34. The DFRDB 'Authority' by section 130B(1) of the DFRDB Act (and Part II of the DFRDB Act) manages the Scheme. The Authority as constituted by section 8 of the DFRDB Act is not the Minister for Finance and therefore the Authority does not control the Consolidated Revenue Fund.
35. The current situation existing in the present matter does not meet the requirements of the Act in that the Consolidated Revenue Fund is not under the control of DFRDB scheme. Therefore, it does not meet the requirements of section 19 of the Act for the making of a Superannuation order, so no superannuation order can be made.
36. The CDPP would have to prove the control of the Fund was under the DFRDB Authority to the Briginshaw standard for an [sic] Superannuation order to be made under section 19(3)."
21 There is in my
opinion no doubt that the Consolidated Revenue Fund is a fund that is covered
by the scheme. The legislation to my mind speaks in terms of nomination or
identification, and not in terms of control or management.
This is a concept
that the defendant has attempted to graft onto the relevant provision when there
is no warrant for doing so.
The Act appears clearly to be concerned with
specifying the source of the funds, not with allocating responsibilities
in terms of control or similar notions. The defendant's submissions seek
somewhat
awkwardly and opportunistically, and in my opinion illegitimately, to
promote the concept of control as one having apparent significance
in the
circumstances, when there is no justification for such an approach.
22 I therefore reject the submission that the plaintiff somehow fails at
the threshold because the Consolidated Revenue Fund is not
under the DFRDB
scheme or that it does not for that reason meet the requirements of s 19 of the
Act for the making of a superannuation
order in this case.
23 The defendant next argued that s 19(3)(a) of the Act required the
employer to have paid contributions into the relevant fund but
that in the
present case there were actually no employer contributions and so there was
nothing to which a superannuation order could
attach. As unlikely as this
argument appears, it was explained in the following way.
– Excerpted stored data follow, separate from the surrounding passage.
Computed values

Crystal	Symmetry	Case	expt.	Method	net magnetization [μB per atom]
PbVO3	P4mm	spins alternating (001) planes	-	optB86b-vdW	0.0
C2 Ga1 In1 Mn6	P4/mmm	+1.5% (001) biaxial strain	-	TPSS	1.3
Cu1 Mn1 Sb1	I-4m2	(100) biaxial strain, ε_∥ = +2%, ε_⊥ = 0	-	rev-vdW-DF2	0.0
Mn	Im-3m	-	-	r²SCAN	1.1
Sc2MnSe4	Fd-3m	-1.5% uniaxial strain along [001]	unstrained Sc2MnSe4 (Fd-3m): saturation moment per atom = 0.6786 μB (single crystal, in a saturating field, 0.5 K, pulsed-field magnetization to 23 T)	r²SCAN	0.7
Ga2 Mn1 Ti1	Cmmm	-	-	LDA	0.5
cubic SrRuO3	-	P = 5 GPa	SrRuO3 (Pnma) at ambient pressure: saturation moment per atom = 0.32 μB	PBE	0.3
spherocobaltite (CoCO3)	-	ε_[0001] = +3%, uniaxial	-	r²SCAN	0.0
Ni	-	-	saturation moment per atom = 0.6 μB (bulk)	PW91	0.6
Ag2 Ge1 Mn1 Se4	I-42m	with the lattice vectors of Ag2MnGeTe4	-	PBE	0.6
LuMn6Ge6	P6/mmm	-	-	PBE	0.0
Mo1 Re1 Se4	P-6m2	-	-	vdW-DF-C09	0.0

First-principles data

[PBE] ordered Hf0.5Ti0.5O2 [I-4m2], Bi incorporated on the Ti sublattice, 1 in every 5 substituted: a-axis lattice constant = 3.951 angstrom, unit cell dimension c = 10.40 angstrom, average distance from the dopant site to its 6 nearest neighbors = 2.215 angstrom, per-atom volume change ΔV/V_0 = 4.571 %
[LDA] Sn, (111) surface slab, thickness ≈ 8 Å, Sb substituted for the outermost Sn: electron work function = 4.80 eV
[LDA] rock salt NaBr, (110) facet, 12.6 Å thick layer: E_vac − E_VBM = 6.17 eV
[PBE+D3(BJ)] BiTeCl [P6_3mc], ultrathin sheet, 3-layer stack (remark: doubtful): E_vac − E_VBM = 4.20 eV
[r²SCAN] NaAu [Pm-3m]: near-Fermi-level density of states (DOS, window half-width ≈ 0.4 eV) = 0.164 states/eV per atom, ΔH_mix from the Im-3m end members Au and Na = -301.1 meV/atom
[PBEsol+U] rhombohedral BaTiO3, neutral Ba vacancy defect, 35-site supercell: highest spin moment of any atom = 0.111 μB
[PBE] Ge5Si3 [P3m1], As substituting for Ge (site 5 of 5), 1 in 20: a-axis lattice constant = 4.002 angstrom, unit cell dimension c = 13.05 angstrom, average distance from the dopant site to its 4 nearest neighbors = 2.505 angstrom, per-atom volume change ΔV/V_0 = 0.538 %
[PBE] Ag5CuSn2 [Pm], Au substituting for Ag (site 3 of 5), 10% Au: near-Fermi-level density of states (DOS, window half-width ≈ 0.4 eV) = 0.247 states/eV per atom
[PBE+D3(BJ)] PbI2 [P6_3mc], ultrathin sheet, 2-layer stack: E_vac − E_VBM = 6.25 eV
[LDA] ordered W0.5Mo0.5Te2 [P-6m2], I incorporated on the Te sublattice (next to 3 W), 1 in every 16 substituted: theoretical width of the largest electronic gap close to E_F = 0.530 eV, theoretical highest occupied to lowest unoccupied eigenvalue gap = 0.000 eV
[PBEsol] ZrTiO4 [Pc], (010) surface, 5.0 Å film: CBM depth below vacuum = 4.41 eV
[PBE] Ga2AlN3 [P6_3mc], Si incorporated on the Ga sublattice (site 1 of 2), 1 in every 12 substituted: substitutional energy = 0.43 eV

24 Paragraphs 46, 48 and 49 of the defendant's written submissions were
as follows:
"46. The Act requires the employer contributions with respect to the person to "have been paid into, and held in ..." the relevant fund. Clearly, the notional nature of the contributions made (read paid into) by the employer means that no actual (as opposed to notional) contributions have been made to the Consolidated Revenue Fund. Similarly, it is relevant that the notional nature of the contributions means that there are no employer contributions actually "held in" the Consolidated Revenue Fund.
*****
48. If the DFRDB scheme holds no assets, then there can be no monies said to have employer contributions "held" in a fund.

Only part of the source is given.